The multi-cultural singer reveals what she does to prepare for her energized performances

When I walked out of Brooklyn Steel after Bishop Briggs’s set, I was out of breath and didn’t know how I’d make it through another hour of live music. The energizer bunny of performers supported Bleachers on tour this past fall, along with newcomer Aussie Amy Shark. Briggs is celebrated for her breakthrough hits like “River” and “Wild Horses” but what she brings to a live performance can’t be captured in her music alone. Her guttural voice coupled with a quirky 90’s style weave her into a web of nostalgia and heart thumping sounds. From the moment Briggs steps on stage her feet don’t appear to stop moving and her voice refuses to waiver.

“Probably nap,” she says with a laugh of her unexpected pre-show preparation. “The minute I go on stage is really like the becoming of a non-human and becoming an animal. I just dive into the adrenaline and excitement,” she adds.
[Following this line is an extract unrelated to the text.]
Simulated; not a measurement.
{"formula": "CrTeS", "space_group": "P3m1", "property": "band gap", "method": {"name": "HSE06, without phonons or spin–orbit coupling", "program": "dft", "known_error": "In our tests HSE06 left no gap in two magnets that are measured to have one of about 1 eV or more."}, "notes": ["The calculation keeps the crystal's symmetry, so it could miss a gap that needs orbitals or charges to order, or atoms to pair.", "The remaining notes are on the crystal's structure and ground state.", "Without a U, r²SCAN+rVV10 can turn an insulating sulfide or selenide with moments into a metal, as r²SCAN did GaV₄S₈ in our tests, though most such metals had no gap in HSE06 either.", "r²SCAN+rVV10 can give a metal moments that are too large, or that the real one lacks, and can choose the wrong order.", "r²SCAN's large moments on Cr made several metals' volumes over 5% too large in our tests."], "values": {"band_gap_eV": 0.0}, "structure": {"cell": {"a": 3.476, "c": 6.317}, "sites": [["Cr", "1a", 0, 0, 0], ["Te", "1b", "1/3", "2/3", 0.304], ["S", "1c", "2/3", "1/3", 0.8152]], "relaxed_in": "r²SCAN+rVV10", "starting_structure": "a calculated one from the Alexandria database"}, "ground_state": {"method": "r²SCAN+rVV10", "program": "dft", "energy_above_hull_meV_per_atom": 114, "band_gap_eV": 0.0, "band_gap_with_spin_orbit_eV": 0.0, "magnetic_order": "ferromagnetic"}, "notes_on_the_results": {"notes": ["Neither spin has a gap at the Fermi level in HSE06."]}, "run_times": {"this_property": ["HSE06 single point with band energies, 2 runs (3 atoms, 243 k-points, bands at 4 k-points, spin-polarised): 29 to 32 s each on 16 vCPUs (AMD EPYC).", "PBEsol+U single point, 6 runs (3 atoms, 75 k-points, spin-polarised): 5 to 7 s each on 4 vCPUs (AMD EPYC), summing to 33 s.", "PBEsol+U search for the lowest filling of the orbitals (3 atoms, 75 k-points, spin-polarised, light settings): 3 s on 4 vCPUs (AMD EPYC).", "Together these used 19 vCPU-minutes."]}}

When Briggs first arrived on the scene in 2015 with “Wild Horses,” there was an instant buzz around her name. She spent the year steadily climbing the charts, performing and showing the world her voice. “When I first started performing, a lot of my music was unreleased. So, I really wanted to go into the shows and let my music do the storytelling,” she says of the point she made in the beginning to limit how much she spoke to the audience during shows. “Now, it’s a little different. I’m trying to let people in and let down the wall. I hope they can experience something unique and something they might not get from the record,” she explains.

Bishop Briggs

In April 2017 Briggs released her debut self-titled EP, featuring two previously unreleased songs, “Dark Side” and “The Fire.” The EP also included “River” and “Wild Horses” but it was a way to introduce her to the world outside of those hits. “Nobody knew who I was when “River” and “Wild Horses” were written. So, going into the writing process after that, I established a ‘no phones’ rule in the studio,” she says. “It was really tempting to keep your phone on but when you’re getting notifications about prior songs, it makes it a different writing experience.” She admits that because of the dark moments and memories she’s recollecting through her music, it’s helpful to escape the critique of social media for a few moments. “It’s a blessing to be getting feedback but I think it’s good to go back to the basics every once in a while,” she says.

Coming off a tour with Bleachers and Alt-J in 2017, along with collaborating with Cold War Kids on “So Tied Up,” Briggs is looking to 2018 with bigger dreams. “More shows, more music, more content! I just hope that I can make an even bigger connection with the people listening to my music.”